### PROVIDED PASSAGE
Pandas - Introduction
In Python, pandas is one of the most popular libraries used for data analysis and data manipulation. It helps you easily work with structured data like tables, spreadsheets, or databases. Because of its powerful tools for handling data, pandas is widely used in data science, machine learning, statistics, and research. A Python library used for analyzing and organizing data. Built on top of NumPy, which provides fast numerical operations.
Main purpose:
import pandas as pd
data = {
"Name": ["Ram", "Sita", "Hari"],
"Age": [20, 22, 21]
}
df = pd.DataFrame(data)
print(df)
Some basics functions of dataframe object.
import pandas as pd
df = pd.read_csv("data.csv")
#Shows the first 5 rows of the dataset (default).
df.head()
#Displays the last 5 rows of the dataset.
df.tail()
#Gives a summary of the dataset, including column names, data types, and missing values.
df.info()
#Provides statistical summary (mean, min, max, etc.) for numerical columns.
df.describe()
#Shows the number of rows and columns in the dataset.
df.shape
#Displays the column names of the dataset.
df.columns
#Sorts the data based on a column.
df.sort_values("Age")
#drop(): Removes rows or columns from the dataset.
df.drop("Age", axis=1)
#groupby(): Groups data by a column and performs calculations.
df.groupby("Department").mean()

### ASSIGNMENT
According to the pandas introduction, why is pandas widely used in data science, machine learning, statistics, and research? Answer in one sentence.

### DATASET

{"formula": "Ti₄C₃As", "sg": "R-3m, no. 166", "xc": "PET-OMAD-S (machine-learned potential)", "ΔE_f [eV/atom]": -0.94}
{"formula": "Sr4Ga3Si", "sg": "Pmm2", "xc": "AM05", "remark": "doubtful: it includes the strain energy of another functional's geometry", "ΔE_f [eV/atom]": -0.40}
{"formula": "PtNi₃", "sg": "I4/mmm, no. 139", "xc": "r2SCAN+rVV10", "ΔE_f [eV/atom]": -0.09}
{"formula": "Zr3S3Se2Te", "sg": "P3m1", "xc": "TM", "remark": "doubtful: it includes the strain energy of another functional's geometry", "ΔE_f [eV/atom]": -1.45}
{"formula": "CrN", "sg": "P6₃/mmc, no. 194", "xc": "DFT-LDA", "remark": "doubtful: it includes the strain energy of another functional's geometry", "ΔE_f [eV/atom]": -0.96, "experiment": "CrN (Fm-3m): formation enthalpy = -29.8 kcal/mol (298 K)"}
{"formula": "Hf4IrRh3As4", "sg": "P-43m", "xc": "vdW-DF-cx", "remark": "doubtful: it includes the strain energy of another functional's geometry", "ΔE_f [eV/atom]": -0.89}
{"formula": "SrScSb", "sg": "I4/mmm", "xc": "SevenNet-l3i5 (machine-learned potential)", "ΔE_f [eV/atom]": -0.82}
{"formula": "V₅S₆", "sg": "P-31c, no. 163", "xc": "DFT (PBEsol)", "ΔE_f [eV/atom]": -1.07}
{"formula": "Tl₂MnSiSe₄", "sg": "I-42m, no. 121", "xc": "r2SCAN meta-GGA", "ΔE_f [eV/atom]": -0.66}
{"formula": "Ta8GaP3", "sg": "P422", "xc": "SevenNet-l3i5 (machine-learned potential)", "ΔE_f [eV/atom]": -0.59}
{"formula": "Ba6SSe3Te2", "sg": "C2/m", "xc": "HSE06 hybrid DFT", "ΔE_f [eV/atom]": -2.19}
{"formula": "In4Al2Sb3As3", "sg": "P3m1", "xc": "PET-MAD-S 1.6 (machine-learned potential)", "ΔE_f [eV/atom]": -0.31}
{"formula": "Pb₄Zn₃Te₇", "sg": "R3m, no. 160", "xc": "PET-OMat-S (machine-learned potential)", "ΔE_f [eV/atom]": -0.29}
{"formula": "Ti₃NbSe₈", "sg": "P-6m2, no. 187", "xc": "r2SCAN meta-GGA", "remark": "doubtful: it includes the strain energy of another functional's geometry", "ΔE_f [eV/atom]": -1.12}
{"formula": "Sc₂InSe", "sg": "R3m, no. 160", "xc": "DFT (PBEsol)", "ΔE_f [eV/atom]": -1.01}
{"formula": "LiH₂OCl", "sg": "Pmma, no. 51", "xc": "HSE06 hybrid DFT", "ΔE_f [eV/atom]": -1.43, "experiment": "LiH2OCl (phase not stated): formation enthalpy = -170.31 kcal/mol (298 K)"}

| formula | space group | system | theory | remark | result | experiment |
|---|---|---|---|---|---|---|
| orthorhombic Au5Mn | No. 38 | - | DFT-r2SCAN | not the ground state | net magnetic moment μ 0.76 μB per atom | - |
| B2 InRh | - | biaxially strained by -0.5% in the (110) plane | r2SCAN+rVV10 | - | average volume per atom 16.3 A^3/atom | unstrained InRh (Pm-3m): volume = 16.32 Å³/atom (diffraction) |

Simulation summary

Q: What does r2SCAN+U give for Na3Sc3MoO8 (space group C2/m)?
A: The formation energy is -2.94 eV/atom.

Task: estimate the DFT (r2SCAN) result for Rb3ScV2O8 (space group #164).
Answer: formation energy -2.77 eV/atom

Q: What does DFT (r2SCAN) give for NaLi4AuO4 (space group #12)?
A: The formation energy is -1.58 eV/atom.

Task: estimate the DFT (r2SCAN) result for Au12Zn3In (space group P4/mmm).
Answer: formation energy -0.12 eV/atom

Q: What does DFT (r2SCAN) give for Ag4ZnSn (space group #123)?
A: The formation energy is 0.04 eV/atom.

Task: estimate the DFT (r2SCAN) result for RhIr2Al8 (space group #71).
Answer: formation energy -0.69 eV/atom

Q: What does r2SCAN+rVV10 give for LiUBr6 (space group #5)?
A: The formation energy is -1.50 eV/atom.

Q: What does DFT (r2SCAN) give for Sc2Ni3Al (space group #194)?
A: The formation energy is -0.60 eV/atom.

Task: estimate the r2SCAN+rVV10 result for NaMgIn2Cl5 (space group Cmc21).
Answer: formation energy -1.61 eV/atom

Q: What does DFT (r2SCAN) give for La5Ru3Al2 (space group #199)?
A: The formation energy is -0.47 eV/atom.

Task: estimate the DFT (r2SCAN) result for AuNbSe2 (space group #194).
Answer: formation energy -0.69 eV/atom

Task: estimate the r2SCAN+rVV10 result for Tl2TiCl4F2 (space group C2/m).
Answer: formation energy -2.12 eV/atom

First-principles data

| compound | symmetry | system | theory | result | lab value |
|---|---|---|---|---|---|
| Yb2Y2Sb3 | No. 199 | - | r2SCAN meta-GGA | density 7.44 g/cm³; energy above competing phases 25 meV/atom; cohesive energy 4.07 eV/atom; states at Fermi level 0.60 per eV per atom | - |
| AgBr | No. 164 | - | vdW-DF-cx | density 5.79 g/cm³; energy above competing phases 44 meV/atom | AgBr (face centered cubic, Fm-3m): density = 6.47 g/cm³ |
| CuSbBr | R-3m | - | r2SCAN+rVV10 | formation energy -0.23 eV per atom | - |
| HfGeTe3 | C2/m | - | r2SCAN+rVV10 | formation energy -0.59 eV per atom | - |
| NaNH2 | No. 40 | - | r2SCAN+rVV10 | magnetic moment 0.00 μB per atom | - |
| ordered Ge0.5Si0.5 | No. 51 | temperature: 300 | Boltzmann equation in PET-MAD, on a structure that the potential relaxed and DFT didn't | mean lattice thermal conductivity at 300 K by the Boltzmann equation in a learned potential 40.15 W/(m K); lattice thermal conductivity in its best direction at 300 K by the Boltzmann equation in a learned potential 47.12 W/(m K); lattice thermal conductivity in its worst direction at 300 K by the Boltzmann equation in a learned potential 28.13 W/(m K); ratio of the best direction's lattice thermal conductivity to the worst's at 300 K by the Boltzmann equation in a learned potential 1.67; mean lattice thermal conductivity with one isotope of each element at 300 K by the Boltzmann equation in a learned potential 44.68 W/(m K); mean width of the phonons, as a share of their frequency, at 300 K by the Boltzmann equation in a learned potential 0.4 % | - |
| AgO | F-43m | - | r2SCAN meta-GGA | root-mean-square Fermi velocity 3.46 10⁵ m/s | - |
| HgZnAsO4 | No. 2 | - | r2SCAN+rVV10 | formation energy -1.26 eV per atom | - |
| ThB2C | No. 166 | - | r2SCAN meta-GGA | formation energy -0.59 eV per atom | - |
| SrPb4(PO4)3(OH) | No. 173 | - | r2SCAN meta-GGA | volume 14.3 Å³ per atom | - |
| PdGe2S2 | No. 148 | - | r2SCAN meta-GGA | formation energy -0.32 eV per atom | - |
| Al(SeO3)F | No. 143 | - | HSE06 hybrid DFT | computed band gap 6.05 eV | - |
| CsScPb | P4/nmm | - | r2SCAN meta-GGA | formation energy -0.41 eV per atom | - |
| Zn2P2S6 | No. 12 | - | HSE06 hybrid DFT | computed least direct gap 3.58 eV | - |
| SrRu2Sb2 | No. 139 | - | PBEsol with the coupling to phonons | Sommerfeld coefficient γ 4.90 mJ/(mol K²) | - |
| Rb2NaCuS2 | C2/c | - | r2SCAN meta-GGA | volume 29.3 Å³ per atom | - |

{"compound": "HfThN2F2", "space_group": "P21, No. 4", "method": "DFT-HSE06", "formation energy per atom [eV atom⁻¹]": -2.83}
{"compound": "SrGa2Sn4", "space_group": "Amm2", "method": "DFT-HSE06", "formation energy per atom [eV atom⁻¹]": -0.23}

Simulation summary

r²SCAN gives Be₄Fe₃RuSi₄ in Imm2, orthorhombic a mean distance from Fe to its 10 nearest neighbours of 2.370 Å.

First-principles data

HSE06 hybrid DFT run on Sc2InAl2N5 in R-3m finished: computed VBM–CBM gap = 1.98 eV
sX-LDA run on monoclinic Nb1 S4 Y1 in P2/c, on the lattice of LaNbS4 finished: computed VBM–CBM gap = 1.27 eV
rev-vdW-DF2 run on orthorhombic Ni2 Sc2 Si1 in Immm finished: computed VBM–CBM gap = 0.00 eV
r2SCAN+D3(BJ) run on tetragonal La1 Na1 O1 Se1 in P4/nmm finished: computed VBM–CBM gap = 3.41 eV
HSE06 hybrid DFT run on trigonal Na6 O1 Te2 in P-3m1 finished: computed VBM–CBM gap = 2.23 eV
HSE06 hybrid DFT run on tetragonal Al6 Mo1 Nb1 in P4/mmm finished: computed VBM–CBM gap = 0.00 eV
r2SCAN-L run on tetragonal germanium oxide, -2% uniaxial strain along [110] finished: computed VBM–CBM gap = 1.91 eV [lab value: unstrained GeO2 (rutile, P42/mnm): optical gap = 5.35 eV (direct-allowed transition)]
ωB97X run on orthorhombic Ca1 Mg2 Se3 in Immm finished: computed VBM–CBM gap = 7.61 eV
rVV10 run on Tl2Ga2Se3Te in R3m, +2.4% biaxial strain in the (0001) plane (remark: doubtful: the gap is so narrow that the bands may be crossed or inverted) finished: computed VBM–CBM gap = 0.12 eV
HSE06 hybrid DFT run on orthorhombic Cs2 Pd3 Se4 in Fmmm, on the lattice of Cs2Ni3Se4 finished: computed VBM–CBM gap = 1.53 eV
B3LYP run on 4H-stannic sulfide in P63mc, +5.4% shear strain between [0001] and [1-100] finished: computed VBM–CBM gap = 2.67 eV [lab value: unstrained SnS2 (4-layer polytype, P63mc): band gap = 2.22 eV (optical absorption)]
HSE06 hybrid DFT run on tetragonal Al1 H5 K2 in P4/mmm finished: computed VBM–CBM gap = 3.29 eV
HSE06 hybrid DFT run on orthorhombic Hg1 Pb1 S2 in Pmc21, on the lattice of CdHgS2 finished: computed VBM–CBM gap = 1.36 eV
HSE06 hybrid DFT run on hexagonal C1 Mo2 Si2 in P63/mmc finished: computed VBM–CBM gap = 0.00 eV
HSE06 hybrid DFT run on trigonal Ba3 S2 Te1 in P-3m1 finished: computed VBM–CBM gap = 2.24 eV
DFT (PBEsol) run on CsLiCdF6 in P312 finished: computed VBM–CBM gap = 0.00 eV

### SOLUTION FOR THIS TASK
Pandas is widely used in these fields because it has powerful tools for handling data.